Here you will find a few different places worth exploring. The Lock & Dam was the first built on the Columbia River, but not the last. You can learn all about the cultural history of the region, the construction of the dam, the history of navigating the river, and the life-cycles of salmon and the Pacific lamprey.

Bonneville Dam
At Bonneville Dam hatchery and locks

There are also underwater windows that give you an up close and personal view of the river wildlife. From there you can view the fish ladder, a place where salmon and trout are able to migrate upstream to spawn. You might even spot the terrifying parasitic Pacific lamprey, a primitive fish that looks like an eel but has a round sucker-like mouth and breathing holes instead of gills.

From there, you can head over to the Bonneville Fish Hatchery, the largest facility of its kind operated by the Oregon Department of Fish and Wildlife. Here you will be able to view many different display ponds where you can see rainbow trout and sturgeon. There is one fish there who is over 60 years old, Herman the Sturgeon, he is almost 10 feet long and weighs around 425 pounds!

We visited the place when our kids were 7 and 9 years old respectively. They LOVED the visit. What’s there not to like about certain viewing of wildlife? We also stayed for the tour of the dam, which was very good. All in all, we spend over an hour here.

5. Cascade Locks Historical Museum

The museum overlooks the lock and canal originally built in the late 1800’s. It houses the first steam locomotive built on the Pacific Coast in addition to many other exhibits. There are artifacts and photographs from Native Americans in the gorge, historic waterways, the Cascade rapids, and many other historically significant aspects of the gorge.

You can visit the museum on Tuesday through Sunday from noon to 5pm during the months of May through September. General admission is $3, youth and seniors are $2, or families can get in for $5.

6. Twin Tunnels Trail

The two tunnels this trail was named after have an interesting history. They were originally part of the Columbia River Highway but were abandoned due to how often rockfalls occurred. When this part of the road was closed the tunnels were forgotten and became filled with fallen rock.

Historic Columbia River Highway - The Mosier Twin Tunnels along the Historic Columbia River Highway
The Mosier Twin Tunnels along the Historic Columbia River Highway | Photo by Ian Poellet

In 2000 the area was reopened to hikers after work was done to remove the rubble and resurface the road. It is an easy 14-mile paved round-trip hike with an elevation gain of around 300 feet.

7. Rowena Crest and Loops

This is a dizzying part of the scenic byway as the engineers decided not to build a tunnel but instead loop the road back and forth to climb to Rowena Crest. In the spring, this road is filled with motorcyclists, but it is still worth the drive.

The Rowena Loops
The Rowena Loops | Photo by daveynin

Rowena Crest’s view has been described as “large and majestic.” From here you are able to see the Columbia River stretching out along the horizon and the Columbia highway winding along the side of the gorge. In spring the view is even more spectacular as it is filled with various wildflowers growing throughout the area.

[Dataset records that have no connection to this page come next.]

Q: What does ML-DFT-r2SCAN give for the neutral tin vacancy in tetragonal magnesium rhodium tin germanide Mg2Rh4SnGe (P4/mmm, tetragonal) (tin-rich environment)?
A: The energy of formation is 2.45 eV.

Q: What does ML-DFT-r2SCAN give for the neutral lithium vacancy in triclinic Mo11Li21O4S40 (P1, triclinic) (lithium-rich environment)?
A: The energy of formation is 3.05 eV.

Q: What does ML-DFT-r2SCAN give for the neutral oxygen vacancy in monoclinic C7H11Cl3O (P21, monoclinic) (oxygen-rich environment)?
A: The energy of formation is 2.82 eV.

Task: estimate the ML-r²SCAN+U result for the neutral oxygen vacancy in orthorhombic Co2BaGeO6 (Pca21, orthorhombic) (oxygen-rich environment).
Answer: energy of formation 2.48 eV

Q: What does ML-DFT-r2SCAN give for a neutral O vacancy in ScCrAsO5 (P2) (O-rich)?
A: The energy of formation is 2.96 eV.

Task: estimate the ML-DFT-r2SCAN result for the neutral arsenic vacancy in tetragonal hafnium arsenide HfAs (I41md, tetragonal) (arsenic-rich environment).
Answer: energy of formation 3.97 eV

Q: What does ML-DFT-r2SCAN give for the neutral nitrogen vacancy in hexagonal strontium chromium nitride Sr3CrN3 (P63/m, hexagonal) (nitrogen-rich environment)?
A: The energy of formation is 3.03 eV.

Q: What does ML-DFT-r2SCAN give for the neutral copper vacancy in tetragonal Cu2LiAsSe4 (I-42m, tetragonal) (copper-rich environment)?
A: The energy of formation is 0.49 eV.

Task: estimate the ML-DFT-r2SCAN result for the neutral copper vacancy in tetragonal CuSrSeF (P4/nmm, tetragonal) (copper-rich environment).
Answer: energy of formation -0.02 eV

Task: estimate the ML-r²SCAN+rVV10 result for the neutral sulfur vacancy in orthorhombic PrPS (Pnma, orthorhombic) (sulfur-rich environment).
Answer: energy of formation 3.96 eV

Task: estimate the ML-DFT-r2SCAN result for a neutral Nb vacancy in Mg3MnNb8 (P3m1) (Nb-rich).
Answer: energy of formation 2.02 eV

Task: estimate the ML-DFT-r2SCAN result for the neutral oxygen vacancy in rhombohedral cesium aluminum oxide CsAl15O24 (R3, rhombohedral) (oxygen-rich environment).
Answer: energy of formation 1.33 eV

Task: estimate the ML-r²SCAN+rVV10 result for a neutral Cu vacancy in TiCuTe2 (P2/m) (Cu-rich).
Answer: energy of formation -0.07 eV

Q: What does ML-DFT-r2SCAN give for a neutral Al vacancy in AlAsO3 (R-3) (Al-rich)?
A: The energy of formation is 11.81 eV.

Task: estimate the ML-DFT-r2SCAN result for the neutral platinum vacancy in tetragonal Ti-Pt-Cu compound TiPt2Cu (P4/mmm, tetragonal) (platinum-rich environment).
Answer: energy of formation 2.20 eV

Q: What does ML-DFT-r2SCAN give for the neutral molybdenum vacancy in tetragonal Pr-Mo-Ir compound PrMo2Ir2 (I4/mmm, tetragonal) (molybdenum-rich environment)?
A: The energy of formation is 1.88 eV.

Task: estimate the ML-DFT-r2SCAN result for the neutral hafnium vacancy in tetragonal hafnium palladium telluride Hf5Pd25Te8 (I4/m, tetragonal) (hafnium-rich environment).
Answer: energy of formation 4.20 eV

Q: What does ML-DFT-r2SCAN give for the neutral sulfur vacancy in trigonal gallium(II) sulfide (P31, trigonal) (sulfur-rich environment)?
A: The energy of formation is 2.96 eV.

Q: What does ML-DFT-r2SCAN give for a neutral Y vacancy in YHg2 (P6/mmm) (Y-rich)?
A: The energy of formation is 2.21 eV.

Q: What does ML-DFT-r2SCAN give for the neutral nitrogen vacancy in orthorhombic zirconium titanium nitride ZrTi8N3 (Immm, orthorhombic) (nitrogen-rich environment)?
A: The energy of formation is 4.61 eV.

Q: What does ML-DFT-r2SCAN give for a neutral Ga vacancy in BaAuGa (P63/mmc) (Ga-rich)?
A: The energy of formation is 0.86 eV.

Task: estimate the ML-r²SCAN+U result for the neutral silicon vacancy in orthorhombic nickel orthosilicate (Pnma, orthorhombic) (silicon-rich environment).
Answer: energy of formation 12.37 eV

Task: estimate the ML-DFT-r2SCAN result for the neutral manganese vacancy in orthorhombic gadolinium manganese antimonide Gd3Mn6Sb5 (Pmmn, orthorhombic) (manganese-rich environment).
Answer: energy of formation 0.22 eV

Task: estimate the ML-DFT-r2SCAN result for the neutral oxygen vacancy in trigonal MnRb2TeO6 (P-3m1, trigonal) (oxygen-rich environment).
Answer: energy of formation 2.50 eV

8. Columbia Gorge Discovery Center

Located just outside The Dalles this center houses numerous exhibits, meeting rooms, an auditorium, museum store, café, and research library. In addition, there is an area where visitors can try out windsurfing while staying dry!

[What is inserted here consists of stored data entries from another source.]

Surrogate-model predictions for possibly hypothetical materials

Q: What does ML-r2SCAN with HSE06 band edges give for PtZn on GaSb(001) (remark: this method failed a lab check)?
A: The barrier height ΦBn is 0.31 eV.

Task: estimate the ML-r2SCAN result for amorphous SiO2/HfO2 with an oxide layer of Sc, at 3.6×10¹⁴ cations/cm² (remark: a learned potential made the glass; this method failed a lab check; the HfO2 is largely crystalline).
Answer: threshold voltage shift -0.118 V

Task: estimate the ML-r2SCAN+rVV10 result for ZnAsGaSnP4 in I-4, No. 82 (temperature: 300).
Answer: direction-averaged phonon thermal conductivity of the isotopically pure crystal at 300 K from the Boltzmann transport equation with r2SCAN 24.7 W m⁻¹ K⁻¹

Q: What does ML-r2SCAN with HSE06 band edges give for Ni on Zr's site in Pb5Zr4TiO15 in Cm (in the growth that favours it most) (remark: further charges may be stable)?
A: The ΔHf (EF = E_VBM + Eg/2) is 0.09 eV.

Q: What does ML-r2SCAN+rVV10 give for C11H14Pd2I3NRu2 in P-1?
A: The shear modulus G is 6.8 GPa.

Q: What does ML-r2SCAN+rVV10 give for amorphous Zr48Nb30Al22 oxide (remark: a learned potential made the glass)?
A: The formation energy relative to the pure elements is -3.30 eV atom⁻¹.

Task: estimate the ML-r2SCAN result for a dilute Co solute in Au in Fm-3m.
Answer: enthalpy of solution from the pure element 0.64 eV

Q: What does ML-r2SCAN+rVV10 give for amorphous 73.6ZrO2-14.9La2O3-11.5HfO2 (mol%) (remark: a learned potential made the glass)?
A: The ρ is 6.09 g/cm^3.

Q: What does ML-r2SCAN give for Ba3LaAlTiO8 in Pc (temperature: 300)?
A: The direction-averaged phonon thermal conductivity of the isotopically pure crystal at 300 K from the Boltzmann transport equation with r2SCAN is 1.15 W m⁻¹ K⁻¹.

Q: What does ML-r2SCAN give for the ZrMo2/ZnS(110) interface?
A: The interfacial energy is 0.11 J m⁻².

Q: What does ML-r2SCAN with HSE06 band edges give for the MoNi4/Si(100) interface, with segregated Sb (remark: this method failed a lab check)?
A: The barrier height ΦBn is 0.46 eV.

Q: What does ML-r2SCAN give for AgPK2Se4 in P1, No. 1?
A: The effective mass (holes) is 1.32 m0.

Task: estimate the ML-r2SCAN+rVV10 result for ZnIn2Se4(100) on a rhombohedral MoS2(0001) substrate, coincidence cell 2 (remark: this method failed a lab check).
Answer: work of separation 0.15 J m⁻²

Task: estimate the ML-HSE06 result for H20S2N16O in P1, No. 1.
Answer: estimated VBM–CBM gap 5.45 eV

Q: What does ML-r2SCAN give for amorphous Al58Li28Si14 oxide (remark: a learned potential made the glass)?
A: The static relative permittivity is 7.45.

Q: What does ML-HSE06 give for Na3AsSe4 in I-42m, No. 121?
A: The estimated VBM–CBM gap is 2.06 eV.

Task: estimate the ML-r2SCAN result for a neutral N vacancy in Ga5C3N in P63/mmc (N-rich).
Answer: defect formation energy 2.45 eV

Task: estimate the ML-r2SCAN and r2SCAN+rVV10 result for FrCu3SeS in C2/c, No. 15.
Answer: high-frequency dielectric constant ε∞ 6.01

Task: estimate the ML-r2SCAN+rVV10 result for amorphous Zn58In31Ga11 oxide (remark: a learned potential made the glass).
Answer: ρ 6.02 g/cm^3

Task: estimate the ML-r2SCAN result for a neutral Si vacancy in Ni15BeSi24 in P3m1 (Si-rich).
Answer: defect formation energy 0.77 eV

Task: estimate the ML-r2SCAN+rVV10 result for the (010) surface of Na6Ca3Lu6Fe2S18 in P2/c.
Answer: surface energy γ 0.61 J m⁻²

Task: estimate the ML-r2SCAN+rVV10 result for Im-3m Ta(110) on Pnnm AgP2(010), fit 2 (remark: this method failed a lab check).
Answer: work of separation 3.58 J m⁻²

Q: What does ML-r2SCAN give for a Re3Nb gate electrode on a-ZrO2 (remark: a learned potential made the glass; this method failed a lab check)?
A: The effective workfunction Φ_eff is 4.07 eV.

Q: What does ML-r2SCAN+rVV10 with HSE06 band edges give for OsSb2(101) with a CaNb2O4(010) overlayer?
A: The valence band offset ΔEv (positive if lower in the substrate) is 0.26 eV.

Task: estimate the ML-r2SCAN result for BaMn5 in P6/mmm, No. 191.
Answer: resistivity ρ at 300 K 82 micro-ohm cm

Task: estimate the ML-r2SCAN with HSE06's shift result for a-SiO0.301N1.133 (remark: a learned potential made the glass; this method failed a lab check).
Answer: estimated Tauc band gap 4.76 eV

Q: What does ML-r2SCAN+rVV10 give for C18H14FNO3 in P21?
A: The effective mass (holes) is 11.0 m0.

Task: estimate the ML-r2SCAN with HSE06 band edges result for Ti on Ge's site in TiGe3O8 in Immm (in the growth that favours it most) (remark: further charges may be stable).
Answer: ΔHf (EF = E_VBM + Eg/2) 0.15 eV

Q: What does ML-r2SCAN+rVV10 give for CdF2(111) on a Cr3C(010) substrate (remark: this method failed a lab check)?
A: The work of separation is 2.44 J m⁻².

Task: estimate the ML-r2SCAN+rVV10 result for Mg2AsBr in I-42d, No. 122.
Answer: formation enthalpy -0.98 eV atom⁻¹

Q: What does ML-r2SCAN give for HfW4C5(10-12) in P63/mmc, No. 194?
A: The vacuum work function is 4.69 eV.

Q: What does ML-r2SCAN on a learned potential's paths give for Ru migration by the vacancy mechanism in RuAs4 in C2/m (path: the easiest)?
A: The migration energy is 3.33 eV.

Gorge Discovery Center building
Gorge Discovery Center Building

Here you can learn about how the gorge was formed, the geology of the gorge, and information for kids located at eye level. In addition, there are exhibits about the weather, wildlife, native tribes, and the Lewis & Clark expedition.

The Discovery Center is open daily from 9am to 5pm. General admission is $9, children ages 6 to 16 are $5, and anyone 5 or younger is free. For more detailed information, the admission costs are located at the bottom of their website. 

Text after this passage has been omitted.